In the entries below, count every line containing "isolated". Return the number and nothing else.
(DATA RECORDS begins)
DFT results

2H-WSe2, (0001) plane strained biaxially by -2.25%, remaining dimensions unchanged
functional: PET-MAD-S 1.6+D3(BJ) (machine-learned potential)
remark: without LO-TO splitting
highest phonon wavenumber at q = 0 (without LO–TO splitting): 319 cm-1
measured: unstrained WSe2 (P63/mmc): highest zone-centre phonon 310 cm⁻¹ (resonant Raman scattering)

TiMoAl4 (Amm2, orthorhombic)
functional: DFT (PBEsol)
V/N: 15.2 A^3/atom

First-principles data

formula & symmetry & functional & result \\
\hline
Ag3SbS4 & Pmn21 & r²SCAN+rVV10 & density ρ 5.02 g/cc; energy above the lowest-energy combination of other phases 33 meV/atom; cohesive energy E$_{c}$ 3.22 eV per atom \\
IrMgSb & F-43m & r2SCAN & density ρ 9.35 g/cc; energy above the lowest-energy combination of other phases 12 meV/atom; cohesive energy E$_{c}$ 4.23 eV per atom; Fermi-level density of states 0.57 per eV per atom \\
InIrMg$_{2}$ & P6$_{3}$/mmc & r2SCAN & density ρ 7.70 g/cc; cohesive energy E$_{c}$ 3.61 eV per atom; Fermi-level density of states 0.448 per eV per atom \\
GaMn$_{3}$Cr$_{2}$ & P-3m1 & r2SCAN & density ρ 6.53 g/cc; energy above the lowest-energy combination of other phases 27 meV/atom; cohesive energy E$_{c}$ 3.34 eV per atom; Fermi-level density of states 0.60 per eV per atom \\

First-principles data

With r²SCAN+rVV10, we obtain for ZnBe3Se4 in #38 a magnetization M of 0.0 μB per atom.
With r2SCAN meta-GGA, we obtain for Ta2TcB2 in #59 a magnetization M of 0.0 μB per atom.
Calculations on CoNi2Bi2S2 in #12 with r²SCAN+rVV10 yield a magnetization M of 0.0 μB per atom.
Calculations on Hf2Be17 in #166 with r2SCAN meta-GGA yield a magnetization M of 0.0 μB per atom.
Calculations on NdCo9Si4 in #140 with r2SCAN meta-GGA (remark: 4f moments left out) yield a magnetization M of 0.7 μB per atom. Experiment gives it a saturation moment per atom of 0.251 μB (2 K, magnetisation at 6 T).
With DFT (PBEsol), we obtain for Ni3Sn-type LaAl3 in P63/mmc a magnetization M of 0.0 μB per atom.
With r²SCAN+U, we obtain for La5W2O12 in #12 (remark: the magnetic order is undecided) a magnetization M of 0.1 μB per atom.
Calculations on Pr2CuGe6H3 in C2/m with r2SCAN meta-GGA (remark: 4f moments left out) yield a magnetization M of 0.0 μB per atom.
Calculations on Cd2PCl in #122 with r2SCAN meta-GGA yield a magnetization M of 0.0 μB per atom.
Calculations on MoSe2 in #187 with r²SCAN+rVV10 yield a magnetization M of 0.0 μB per atom.
Calculations on Lu15W8TcO48 in #3 with r2SCAN meta-GGA yield a magnetization M of 0.0 μB per atom.
With HSE06+D3, we obtain for ordered WSiSe0.5S3.5 in #7 a magnetization M of 0.0 μB per atom.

Computed values

LuAuSi in P6̄m2 / r²SCAN / cell length a: 4.282 Å / lattice constant c: 7.177 Å; vs observed: a = 4.267 Å (single crystal, single-crystal diffractometry)
MgCdZnTe₃ in Imm2, point defect P(Te) (next to 2 Mg and 2 Zn), on 1 of 15 sublattice sites / r²SCAN / cell length a: 4.471 Å / unit cell dimension b: 4.457 Å / lattice constant c: 19.10 Å / average distance from the impurity site to the 4 nearest atoms: 2.413 Å / relative change in volume per atom: -2.265 %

First-principles data

CuAl2-type NiTa2 (I4/mcm, #140) was studied in r²SCAN, where its density of states within about 0.2 eV of the Fermi energy equals 0.873 states/eV per atom.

Calculated properties

formula, space group, system, theory, mean atomic volume [Å³ per atom], measured
Cu₃AgO₂, "Cmce, No. 64", +2% uniaxial strain along [100], PBEsol, 14, -
rutile RuO₂, -, -, PBEsol, 10, volume 10.45 Å³/atom (diffraction)
W₃NbS₈, "P6̄m2, No. 187", at 1 GPa, PBE+D3(BJ), 17, -
HfTi5N6, P-6m2, -, r2SCAN, 10, -
Ga₂S₂Te, "I4₁md, No. 109", -, SevenNet-0 (machine-learned potential), 27, -
TiSnS4, P-3m1, -1.6% biaxial strain in the (0001) plane, LDA, 19, -
GaAl2P3, P3m1, -, GFN1-xTB (tight binding), 22, -
wurtzite ZnO, -, +1.5% uniaxial strain along [0001], PET-OMAD-S (machine-learned potential), 12, "unstrained ZnO (P63mc): volume 11.90 Å³/atom (293 K, diffraction)"
NbZrN₂, "R3̄m, No. 166", -, PET-OMat-S (machine-learned potential), 12, -
SnO₂, "P6₂22, No. 180", -, MACE-MPA-0 (machine-learned potential), 23, SnO2 (P42/mnm): volume 11.91 Å³/atom (diffraction)
BaZn, Pm-3m, -, revPBE, 36, -
SiC, "Amm2, No. 38", +3% biaxial strain in the (001) plane, PBE, 12, unstrained SiC (R3m): volume 10.33 Å³/atom (diffraction)
ordered In₀.₅Ga₀.₅AlS₃, "Cm, No. 8", -, PBE, 21, -
ordered Ge₀.₃₇₅Si₀.₆₂₅, "Cmm2, No. 35", -, CHGNet 0.3.0 (machine-learned potential), 22, -
Co₄NbTi, "Pmma, No. 51", -, PBEsol, 12, -
ZrPtGe, F-43m, at 2 GPa, PET-MAD-S 1.6 (machine-learned potential), 19, "ZrPtGe (Pnma) at ambient pressure: volume 16.91 Å³/atom (295 K, diffraction)"
NaLiO, "P4/nmm, No. 129", -1.6% biaxial strain in the (001) plane, WC, 10, -
PbCr₃P, "P4̄2₁m, No. 113", -, PET-OMat-S (machine-learned potential), 16, -
Au₄O₃S₃, "C2, No. 5", -, PET-OMAD-S (machine-learned potential), 17, -
MnZnF₅, "C2/c, No. 15", -, PBE+U, 13, -
InI, "Fm3̄m, No. 225", -, r2SCAN, 42, InI (Cmcm): volume 37.20 Å³/atom (diffraction)
Ga₂In₂N₃As, "Pmm2, No. 25", +0.5% biaxial strain in the (100) plane, PBEsol, 16, -
CrNb₃Hf₃N₇, "Cm, No. 8", +1.5% biaxial strain in the (010) plane, LDA, 11, -
PdNi6AuIn4, Pmm2, -, SevenNet-0 (machine-learned potential), 17, -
First-principles data

formula, system, theory, remark, ¹¹⁵In nuclear quadrupole coupling constant (C_Q) [MHz]
a-InGaZnO4 cooled at a rate of 270 × 10¹² K/s, "In atom (bonded to 6 O; 3.59 Å from the defect) at an O vacancy (charge +2; the missing O was bonded to 1 In, 1 Ga and 2 Zn; nearest metals Zn at 1.6 Å, In at 2.3 Å, Zn at 2.3 Å, Ga at 2.7 Å and In at 3.4 Å)", HSE06 on r²SCAN geometries, "such values missed their lab check, which had only other elements; a learned potential made the glass", 177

Calculated properties

With WC, we obtain for Ga<sub>4</sub>ScAl<sub>3</sub>O<sub>12</sub> (P1) (remark: doubtful: it includes the strain energy of another functional's geometry) an alloy formation enthalpy from the Cm parent compounds GaAlO<sub>3</sub> and GaScO<sub>3</sub> of -6.681 meV atom⁻¹.
Calculations on Ga<sub>2</sub>ScAlO<sub>6</sub> (P1) with GGA-PBEsol yield an alloy formation enthalpy from the Cm parent compounds GaAlO<sub>3</sub> and GaScO<sub>3</sub> of 3.832 meV atom⁻¹.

Computed values

Crystal, Space group, Functional, Formation energy from the elements [eV atom⁻¹], expt.
orthorhombic platinum monogermanide, C2221, r²SCAN, -0.44, PtGe (Pnma): formation enthalpy -90.79 kJ/mol (direct synthesis calorimetry)
monoclinic Bi2MgO4, P21/c, r2SCAN+rVV10, -1.81, -
hexagonal yttrium disilicide, -, LDA, -0.62, -
VRuSi, Pnma, r²SCAN, -0.56, -
Pd7Al12, P3m1, r²SCAN, -0.70, -
cubic Na3Al2V3O12, Ia-3d, GGA-PBEsol, -2.54, -
rhombohedral Pt2CuAg, R-3m, r2SCAN+rVV10, -0.13, -
monoclinic Zn2ScTe4, C2/m, r2SCAN+rVV10, -0.72, -
monoclinic potassium heptafluoroniobate(V), P21/c, r²SCAN, -3.38, -
AgBi11In20O48, C2, r2SCANh, -1.46, -
tetragonal WReO6, P4/mmm, r²SCAN, -2.01, -
rhombohedral Mg2Hf3N2, R-3m, r²SCAN, -1.07, -
rhombohedral cadmium indium selenide, R-3m, HSE06+D3, -0.63, -
I-Cu2WS4, I-42m, rev-vdW-DF2, -0.47, -
tetragonal In3GaSe4S2, I41/amd, r2SCAN+rVV10, -0.68, -
spinel magnesium indium selenide, -, r2SCAN+rVV10, -0.91, -
cubic Ga3Al5N8, I-43m, r²SCAN, -1.25, -
Bi3O4F, I23, GGA-PBEsol, -1.46, -
monoclinic Cs12O3Te2, Pm, r²SCAN, -1.04, -
trigonal Ni3InSn4Sb, P3m1, r²SCAN, -0.14, -
Li2ZnSiSe2S2, Pmn21, r²SCAN, -1.08, -
LuAl23B48, P-62m, r²SCAN, -0.07, -
monoclinic MgInAlAs2Te, Cc, r2SCAN+rVV10, -0.60, -
tetragonal Y7InN7, P4/mmm, r²SCAN, -1.80, -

Computed values

## CsB2NbO6 (space group No. 166)
AM05 results
relative permittivity ε_r (electronic contribution, averaged over directions): 3.653
static refractive index n(0) averaged over directions: 1.911
extraordinary minus ordinary refractive index: -0.333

## Ni1 P1 (space group P63/mmc), (11-22)-oriented surface, no spin
DFT (r2SCAN) results
γ_surf: 1.00 J/m^2

## Bi12 O28 Re1 Rh1 Ta2 (space group P1)
hybrid DFT (HSE06) results
mean atomic volume: 14.9 Å³ per atom

## In1 Rh1 Ti6 (space group Pm-3)
DFT (r2SCAN) results
remark: the magnetic order is undecided
site magnetic moment (max.): 0.41 μ_B
volume magnetization μ0M: 0.29 T
magnitude of the spin polarization at the Fermi level: 26 %
energy gain of the FM state over the most stable alternative spin configuration: 1 meV per magnetic atom

## Cu1 O4 Tc1 (space group Pbcn)
r2SCAN+U+rVV10 results
calculated minimum direct band gap: 0.54 eV

## LaRhO3 (space group Pbcm)
hybrid DFT (HSE06) results
E_form: -2.29 eV per atom

## Co5 Ge2 Sb1 (space group I4/mcm)
DFT (r2SCAN) results
E_form: 0.15 eV per atom

## Rh2 Te1 Zn1 (space group I4/mmm)
DFT (r2SCAN) results
E_form: -0.34 eV per atom

## Cu1 Li1 Se4 Y2 (space group R3m)
DFT (r2SCAN) results
mean atomic volume: 23.2 Å³ per atom

## Ni1 Rh8 (space group I4/mmm)
DFT (r2SCAN) results
crystallographic density Dx: 12.13 g/cm^3
E_hull (compound itself excluded from the hull): 33 meV atom⁻¹
crystal binding energy relative to isolated atoms: 5.32 eV per atom
electronic DOS g(EF): 1.36 per eV per atom

## O6 Te1 W1 (space group R-3)
r2SCAN+U+rVV10 results
crystallographic density Dx: 7.14 g/cm^3
E_hull (compound itself excluded from the hull): 17 meV atom⁻¹

## Cu1 La1 O2 (space group R-3m)
optB86b-vdW results
calculated E_gap: 2.53 eV

## Mg5Cd3GaSe9 (space group P1)
HSEsol results
net spin moment: 0.00 μ_B/atom

## CsMgScSe2S (space group Cmcm)
r2SCAN+rVV10 results
mean atomic volume: 27.6 Å³ per atom

## Ga4 Y1 Zr1 (space group I-4m2)
DFT (r2SCAN) results
modulus of rigidity (G): 56 GPa
Young's modulus (Y): 138 GPa

## Hf8N (space group P-3m1)
DFT (r2SCAN) results
crystallographic density Dx: 13.13 g/cm^3
E_hull (compound itself excluded from the hull): -2 meV atom⁻¹
crystal binding energy relative to isolated atoms: 6.66 eV per atom
electronic DOS g(EF): 0.54 per eV per atom

## B36 Ni37 (space group C2), (010)-oriented surface, no spin
DFT (r2SCAN) results
γ_surf: 1.55 J/m^2

## Co2 Se13 Ta4 (space group C2/m)
r2SCAN+rVV10 results
E_form: -0.68 eV per atom

## Ga2 In1 Os1 (space group P-421m), (001)-oriented surface
r2SCAN+rVV10 results
remark: may be polar
γ_surf: 1.63 J/m^2

## Al2 Ga4 Mg3 Te12 (space group P1)
DFT (r2SCAN) results
modulus of rigidity (G): 14 GPa
Young's modulus (Y): 34 GPa

## Ac4FeAl3O12 (space group Im-3m)
DFT (r2SCAN) results
net spin moment: 0.00 μ_B/atom

## F6 Lu1 Tl1 (space group R-3)
DFT (r2SCAN) results
bulk elastic modulus: 8 GPa

## Ga1 Hf3 Ni4 Sn3 Ta1 (space group P-42m)
DFT (r2SCAN) results
modulus of rigidity (G): 88 GPa
Young's modulus (Y): 221 GPa

## Ca1 Hg2 Pd9 (space group R-3m)
DFT (r2SCAN) results
mean atomic volume: 17.6 Å³ per atom

## UCo2B2 (space group I4/mmm)
DFT (PBEsol) results
E_form: -0.42 eV per atom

Computed values

r2SCAN predicts that an O atom (bonded to 2 In and 1 Ga; 2.40 Å from the defect) at interstitial H (charge -1; as H on metal; nearest metals Ga at 1.5 Å, In at 3.0 Å, Ga at 3.2 Å, Ga at 3.4 Å and Ga at 3.5 Å) in InGaZnO<sub>4</sub> (amorphous, low density, 4.75 g/cm³) (remark: such values missed their lab check; a learned potential made the glass; usually not the lowest form at this charge) has a ¹⁷O quadrupolar coupling constant C_Q of 3.47 MHz and an asymmetry parameter η of the electric field gradient tensor of 0.38.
First-principles data

SnSi2Ge3 (I-4m2), +3% biaxial strain in the (001) plane, other dimensions held / PET-OMAD-S (machine-learned potential) / energy difference ΔE with respect to the unstrained lattice: 18.11 meV/atom / mean in-plane stress σ_∥ (positive = tensile): 3.880 GPa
Computed values

We ran r2SCAN+rVV10 on monoclinic As₆F₄₆Nd₂Xe₅ (space group C2/m, monoclinic) and found that its shear modulus is 6.5 GPa, its Young's modulus of elasticity is 17.3 GPa, its Poisson's ratio is 0.33, its mass density is 3.90 g/cm3, its bulk modulus of elasticity is 17.1 GPa and its A^U is 1.3.
In the lab, Ni3S2 (heazlewoodite, R32) shows a density of 5.82 g/cm³ (directly measured, natural mineral). When Ni3S2 (space group Cmcm) is calculated with r2SCAN, the shear modulus is 54.6 GPa, the Young's modulus of elasticity is 145 GPa, the Poisson's ratio is 0.33, the mass density is 6.57 g/cm3, the bulk modulus of elasticity is 138 GPa and the A^U is 0.55.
{"formula": "Li4Se4Ti", "sg": "I-42m", "xc": "r2SCAN meta-GGA", "3d orbital population per Ti atom (occupied states)": 2.8, "band center ε_3d − E_VBM of occupied Ti states [eV]": -1.62, "4p orbital population per Se atom (occupied states)": 5.0, "band center ε_4p − E_VBM of occupied Se states [eV]": -1.40}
(DATA RECORDS ends)
SOLVED PROBLEM:
2